In this paper we make use of inclusive masculinity theory to explore online media representations of male homosexuality and masculinity within the increasingly popular combat sport of mixed martial arts (MMA). Adopting a case-study approach, we discuss narratives constructed around one aspirational male MMA fighter, Dakota Cochrane, whose history of having participated in gay pornography became a major talking point on a number of MMA ‘fanzine’/‘community’ websites during early 2012. While these narratives attempted to discursively ‘rescue’ Cochrane’s supposedly threatened masculinity, highlighting both his ‘true’ heterosexuality and his prodigious fighting abilities, they also simultaneously celebrated the acceptance of homosexual men within the sport which Cochrane’s case implied. Thus, we suggest that these media representations of homosexuality and masculinity within MMA are indicative of declining cultural homophobia and homohysteria, and an inclusive vision of masculinity, as previously described by proponents of inclusive masculinity theory.

::::

--- YOUR TASKS ---
A) List the three things that, according to the abstract on masculinity in MMA, the media representations are indicative of.
B) Using the abstract on masculinity in MMA, give a short answer to each question, marked to match.
(i) Which theory does the paper make use of?
(ii) During what period did Dakota Cochrane's history become a major talking point on a number of websites?
(iii) Which two things about Cochrane did the narratives highlight in attempting to "rescue" his masculinity?

::::

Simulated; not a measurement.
{"formula": "TlYBr4", "space_group": "C2/m", "property": "Bader charges", "method": {"name": "r²SCAN+rVV10, with Bader's analysis of the density", "program": "our DFT code", "known_error": "In our tests on over 100 crystals, our DFT code's and VASP's mean charges of an element differed by 0.01 e in the median, and by about 0.3 e at most, in perchlorates, where our DFT code's match a calculation with all the electrons."}, "notes": ["A Bader charge is not an oxidation state: in a salt it's usually smaller, and in an alloy it also counts how the atoms share the space.", "Our own script averages the atoms' charges, and gives any maximum of the density on a bond between two like atoms of a non-metal or metalloid to those atoms.", "The values leave out spin–orbit coupling.", "The remaining notes are on the crystal's structure and ground state.", "The gap of a halide in r²SCAN+rVV10 is typically 25 to 35% too narrow, by our tests."], "values": {"mean_charges_e": {"Tl": 0.7, "Y": 2.09, "Br": -0.7}, "mean_basin_volumes_Å3": {"Tl": 33.1, "Y": 14.8, "Br": 38.7}}, "structure": {"cell": {"a": 12.388, "b": 4.206, "c": 8.294, "beta": 105.35}, "sites": [["Tl", "2a", 0, 0, 0], ["Y", "2d", 0, 0.5, 0.5], ["Br", "4i", 0.1255, 0, 0.4083], ["Br", "4i", 0.3625, 0, 0.1798]], "relaxed_in": "r²SCAN+rVV10", "starting_structure": "a calculated one from the Alexandria database"}, "ground_state": {"method": "r²SCAN+rVV10", "program": "our DFT code", "energy_above_hull_meV_per_atom": 57, "magnetic_order": "none"}, "notes_on_the_results": {"notes": ["The basins leave out 3% of the cell, where the density is under 0.001 electrons per bohr³."]}, "run_times": {"this_property": ["Our DFT code, r²SCAN+rVV10 single point with Bader charges (6 atoms, 200 k-points): 27 s on 4 vCPUs (Intel Xeon)."]}}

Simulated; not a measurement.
{"formula": "Zr2ZnGa9", "space_group": "P4/mmm", "property": "optical response and colour of a metal", "method": {"name": "r²SCAN", "program": "dft", "known_error": "In our tests on 21 metals, its reflectance near 633 nm missed the measured one by 4 percentage points in the median, but by 19 to 28 in copper, TiN and AuAl₂, and in an earlier test by 38 in VN."}, "notes": ["The spectrum is that of independent particles, without local fields or spin–orbit coupling. The free electrons' damping isn't calculated, but taken as 0.1 eV. The transitions between bands are smeared by 0.1 eV, and their lifetimes, which would smooth peaks and dips, are left out.", "A reflectance is a flat surface's at normal incidence, and the colour is that of its mirror reflection in daylight. They and ε are means over polarisations. The film is free-standing and has that mean ε, and the sunlight is AM1.5G. The sphere is far smaller than the wavelength, and a value for a range is a mean over photon energy.", "The lowest plasmon is taken as the first energy at which ε₁ rises through zero with an ε₂ under 2, or under 5 if that zero is sharp. The strongest peak of energy loss can lie far higher. Over 8 eV ε₁ often grazes zero, so the plasmon can be many eV wide, and another zero could have counted. Its energy hasn't been tested against measurement."], "structure": {"cell": {"a": 4.039, "c": 12.569}, "sites": [["Zr", "2g", 0, 0, 0.3398], ["Zn", "1a", 0, 0, 0], ["Ga", "1c", 0.5, 0.5, 0], ["Ga", "2e", 0, 0.5, 0.5], ["Ga", "2h", 0.5, 0.5, 0.3328], ["Ga", "4i", 0, 0.5, 0.162]], "relaxed_in": "r²SCAN", "starting_structure": "a calculated one from the Alexandria database"}, "values": {"unscreened_plasma_energy_of_free_electrons_eV": 5.97, "least_unscreened_plasma_energy_over_polarisations_eV": 5.36, "polarisation_of_plasmon_and_onset": "across c", "lowest_plasmon_eV": 14.74, "interband_onset_eV": null, "reflectance_percent": {"450 nm": 72, "550 nm": 69, "633 nm": 71, "650 nm": 72}, "permittivity_at_633_nm": {"ε1": -16, "ε2": 33}, "interband_ε2": {"0.5 eV": 146, "0.75 eV": 88, "1 eV": 54, "1.25 eV": 46, "1.5 eV": 41, "2 eV": 32, "3 eV": 17, "5 eV": 7.2}, "plasmonic_quality_−ε1/ε2_at_633_nm": 0.49, "colour_CIELAB": {"L*": 87, "a*": 1, "b*": -1, "C*": 2}, "sunlight_absorbed_by_an_opaque_piece_percent": 25, "daylight_through_a_10_nm_film_percent": 12, "width_of_hyperbolic_range_eV": 0.0, "absorption_of_a_small_sphere_in_water_um2_per_um3": {"400 to 700 nm": 8.5, "700 to 1350 nm": 2.6}, "mean_interband_ε2_from_800_to_2500_nm": 68}, "ground_state": {"method": "r²SCAN", "program": "dft", "energy_above_hull_meV_per_atom": 114, "magnetic_order": "none"}, "notes_on_the_results": {"notes": ["The free electrons' plasma energy is 5.97 eV (6.3 across c and 5.4 along c). The plasmon is given for light polarised across c, where the crystal conducts best. With the transitions between bands, the lowest plasmon lies at 14.74 eV, where that polarisation's ε₁ rises through zero and ε₂, with the free electrons' part, is 0.18.", "For light polarised across c, the ε₂ of the transitions between bands is already over 1 at 0.3 eV, the lowest energy that is looked at, so no onset is given. A clear window, in which it stays under 1 just above the plasmon, is looked for only where the plasmon lies under 5 eV.", "At 633 nm, depending on the polarisation, it reflects 70% across c and 74% along c, a contrast of 4 points.", "The absorption of a small sphere of it in water has no strong, clear peak between 0.5 and 5 eV, but rises to 51 μm² per μm³ by 5 eV. The sphere's plasmon needs ε₁ near −3.5 and a small ε₂."]}, "run_times": {"this_property": ["r²SCAN single point with independent-particle optics (12 atoms, 288 k-points, 151 bands, k·p interpolation between the k-points): 1.8 min on 4 vCPUs (AMD EPYC)."]}}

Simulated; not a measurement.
{"formula": "Y4AuC2Sb", "space_group": "P-6m2", "property": "Bader charges", "method": {"name": "r²SCAN, with Bader's analysis of the density", "program": "our DFT code", "known_error": "In our tests on over 100 crystals, our DFT code's and VASP's mean charges of an element differed by 0.01 e in the median, and by about 0.3 e at most, in perchlorates, where our DFT code's match a calculation with all the electrons."}, "notes": ["A Bader charge is not an oxidation state: in a salt it's usually smaller, and in an alloy it also counts how the atoms share the space.", "Our own script averages the atoms' charges, and gives any maximum of the density on a bond between two like atoms of a non-metal or metalloid to those atoms.", "Electrons between the atoms, as in an electride, count as an atom's unless the density has a maximum there.", "The values leave out spin–orbit coupling."], "values": {"mean_charges_e": {"Y": 1.76, "Au": -1.23, "C": -2.29, "Sb": -1.2}, "mean_basin_volumes_Å3": {"Y": 15.2, "Au": 31.1, "C": 20.9, "Sb": 36.7}}, "structure": {"cell": {"a": 3.7, "c": 14.376}, "sites": [["Y", "2g", 0, 0, 0.3329], ["Y", "2h", "1/3", "2/3", 0.1478], ["Au", "1a", 0, 0, 0], ["C", "2i", "2/3", "1/3", 0.2402], ["Sb", "1d", "1/3", "2/3", 0.5]], "relaxed_in": "r²SCAN", "starting_structure": "a calculated one from the Open Quantum Materials Database"}, "ground_state": {"method": "r²SCAN", "program": "our DFT code", "energy_above_hull_meV_per_atom": 111, "magnetic_order": "none"}, "run_times": {"this_property": ["Our DFT code, r²SCAN single point with Bader charges (8 atoms, 676 k-points): 20 s on 4 vCPUs (AMD EPYC)."]}}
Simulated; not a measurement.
{"formula": "Rb2TeSe4", "space_group": "C2/m", "property": "orbital make-up of the electronic states", "method": {"name": "r²SCAN+rVV10, with Löwdin's projections of the states", "program": "our DFT code", "known_error": "In our tests on 61 crystals, our DFT code and VASP agreed within 0.05 eV on a centre and 1 point on a share nine times in ten, but another choice of orbitals often changes a share by 10 to 60% of itself, and typically moves a centre by 0.1 eV, or by 0.3 for an early metal's d and 0.7 for a metal's p."}, "notes": ["Our DFT code projects the states on free atoms' orbitals, made orthogonal by Löwdin's method, and our own script averages over energy, so counts and shares are approximate.", "A shell's centre is the mean energy of the middle 80% of its filled states, over all its element's atoms, and its marks are the means around their 10% and 90% points. Its count includes its share of the bonds, so a formally empty shell has one too.", "Energies are from the valence-band top, and states are counted down to −17 eV. A shell may have gaps between its marks, so its centre is a mean and needn't be a level. Weight in a distant band can pull a mark far out, and the centre too.", "The shares of the highest filled and the lowest empty state are means over any states that are degenerate with them. Those within 0.3 eV can differ, since a flatter band nearby can outweigh that state.", "The rest of the states lies in shells that aren't named, such as most elements' outer s, or in no orbital, as between the atoms. Most metals' empty p shells aren't projected on, so their neighbours' counts and shares take in part of that weight.", "These states are calculated without spin–orbit coupling, which would split Rb 4p, Se 4p and Te 5p.", "The remaining notes are on the crystal's structure and ground state.", "Without spin–orbit coupling, a narrow gap in r²SCAN+rVV10 of a compound of Sb, Te, Hg or Tl can be too wide as well as too narrow."], "structure": {"cell": {"a": 10.995, "b": 8.561, "c": 5.283, "beta": 116.24}, "sites": [["Rb", "4i", 0.3235, 0, 0.6662], ["Te", "2a", 0, 0, 0], ["Se", "8j", 0.0849, 0.2373, 0.7381]], "relaxed_in": "r²SCAN+rVV10", "starting_structure": "a calculated one from the Materials Project"}, "values": {"filled_shells": {"Rb 4p": {"electrons_per_atom": 6.0, "centre_eV": -10.89, "lower_mark_eV": -11.1, "upper_mark_eV": -10.7}, "Te 5s": {"electrons_per_atom": 1.9, "centre_eV": -10.72, "lower_mark_eV": -13.1, "upper_mark_eV": -5.0}, "Te 5p": {"electrons_per_atom": 3.8, "centre_eV": -2.77, "lower_mark_eV": -6.4, "upper_mark_eV": -1.1}, "Se 4p": {"electrons_per_atom": 4.5, "centre_eV": -2.52, "lower_mark_eV": -5.7, "upper_mark_eV": -0.5}}, "shares_within_0.3_eV_of_the_valence_band_top_percent": {"Se 4p": 90, "Te 5s": 4, "Te 5p": 2, "the rest": 4}, "shares_within_0.3_eV_of_the_conduction_band_bottom_percent": {"Se 4p": 73, "Te 5p": 11, "the rest": 16}, "shares_of_the_highest_filled_state_percent": {"Se 4p": 99, "the rest": 1}, "shares_of_the_lowest_empty_state_percent": {"Se 4p": 74, "Te 5p": 11, "the rest": 15}}, "ground_state": {"method": "r²SCAN+rVV10", "program": "our DFT code", "energy_above_hull_meV_per_atom": 0, "magnetic_order": "none"}, "notes_on_the_results": {"notes": ["The highest energy at which Rb 4p holds most of the states is −10.71 eV, and the next band begins 0.10 eV above that."]}, "run_times": {"this_property": ["Our DFT code, r²SCAN+rVV10 single point with density of states (7 atoms, 96 k-points, 972-point k-mesh for the density of states): 23 s on 16 vCPUs (AMD EPYC)."]}}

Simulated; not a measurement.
{"formula": "Mo6Fe3RhN2", "space_group": "P2_1", "property": "plasma frequency and Fermi velocity", "method": {"name": "r²SCAN", "program": "The DFT code and BoltzTraP2 26.3.1", "known_error": "In our tests on 28 metals, its plasma frequencies missed the measured ones by 13% in the median and were mostly too high, most of all in the magnets Fe and FeSn, at 1.7 and 2.6 times the measured."}, "notes": ["BoltzTraP2 interpolated the bands from 1386 irreducible k-points. The sums over the Fermi surface are at 300 K, without spin–orbit coupling. The plasma frequency is Drude's, unscreened. All electrons are taken to have one mean free path λ, which isn't calculated. Correlations that make electrons heavier are left out.", "These are the figures of the magnetic order that is given, and can change much with that order.", "The remaining notes are on the crystal's structure and ground state.", "r²SCAN can give a metal moments that are too large, or that the real one lacks, and can choose the wrong order."], "values": {"plasma_frequency_eV": 1.61, "rms_fermi_velocity_1e5_m_per_s": 1.35, "resistivity_times_mean_free_path_1e-16_ohm_m2": 27.8, "lowest_plasma_frequency_eV": 1.55, "highest_plasma_frequency_eV": 1.68, "resistivity_times_mean_free_path_along_best_axis_1e-16_ohm_m2": 25.8, "resistivity_times_mean_free_path_along_worst_axis_1e-16_ohm_m2": 30.5, "spin_polarisation_of_current_percent": 14}, "structure": {"cell": {"a": 6.734, "b": 6.724, "c": 6.723, "beta": 89.45}, "sites": [["Mo", "2a", 0.0487, 0, 0.4581], ["Mo", "2a", 0.1299, 0.6727, 0.1992], ["Mo", "2a", 0.2075, 0.4248, 0.8695], ["Mo", "2a", 0.2929, 0.3288, 0.3784], ["Mo", "2a", 0.3824, 0.0847, 0.7036], ["Mo", "2a", 0.4531, 0.7499, 0.9519], ["Fe", "2a", 0.0745, 0.8068, 0.8148], ["Fe", "2a", 0.3191, 0.6979, 0.566], ["Fe", "2a", 0.4337, 0.948, 0.3218], ["Rh", "2a", 0.1832, 0.0614, 0.0668], ["N", "2a", 0.1232, 0.2478, 0.6295], ["N", "2a", 0.374, 0.4973, 0.1221]], "relaxed_in": "r²SCAN", "starting_structure": "a calculated one from the Materials Project"}, "ground_state": {"method": "r²SCAN", "program": "dft", "energy_above_hull_meV_per_atom": 42, "magnetic_order": "ferromagnetic"}, "notes_on_the_results": {"notes": ["The plasma frequency is 1.68 eV along b, 1.60 at 14° from c and 1.55 at 14° from the normal to the bc plane, with a root mean square of 1.61.", "The resistivity times λ is 25.8 × 10⁻¹⁶ Ω m² along b, 27.6 at 7° from the normal to the ab plane and 30.5 at 7° from a, with a harmonic mean of 27.8.", "The mean plasma frequency is 1.22 eV for the majority spin and 1.05 eV for the minority spin, which add in squares. In these sums the two spins have 0.29 and 0.40 states per eV and atom, with root-mean-square velocities of 1.58 and 1.15 × 10⁵ m/s. With one relaxation time, the current's spin polarisation is 14%, in favour of the majority spin."]}, "run_times": {"this_property": ["r²SCAN single point with band energies, 16 runs (24 atoms, 288 k-points, spin-polarised): from 1.8 min (bands at 200 k-points) to 8.7 min (bands at 160 k-points) on 16 vCPUs, summing to 52 min.", "BoltzTraP2, band interpolation and Boltzmann transport, 4 runs (24 atoms, 23 bands): from 4 s (78 irreducible k-points) to 12 s (1,386 irreducible k-points) on 4 vCPUs (Intel Xeon), summing to 25 s.", "Together these used 14 vCPU-hours."]}}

::::

--- TASK RESULTS ---
A)
- Declining cultural homophobia
- Declining homohysteria
- An inclusive vision of masculinity

B)
(i) Inclusive masculinity theory
(ii) Early 2012
(iii) His "true" heterosexuality and his prodigious fighting abilities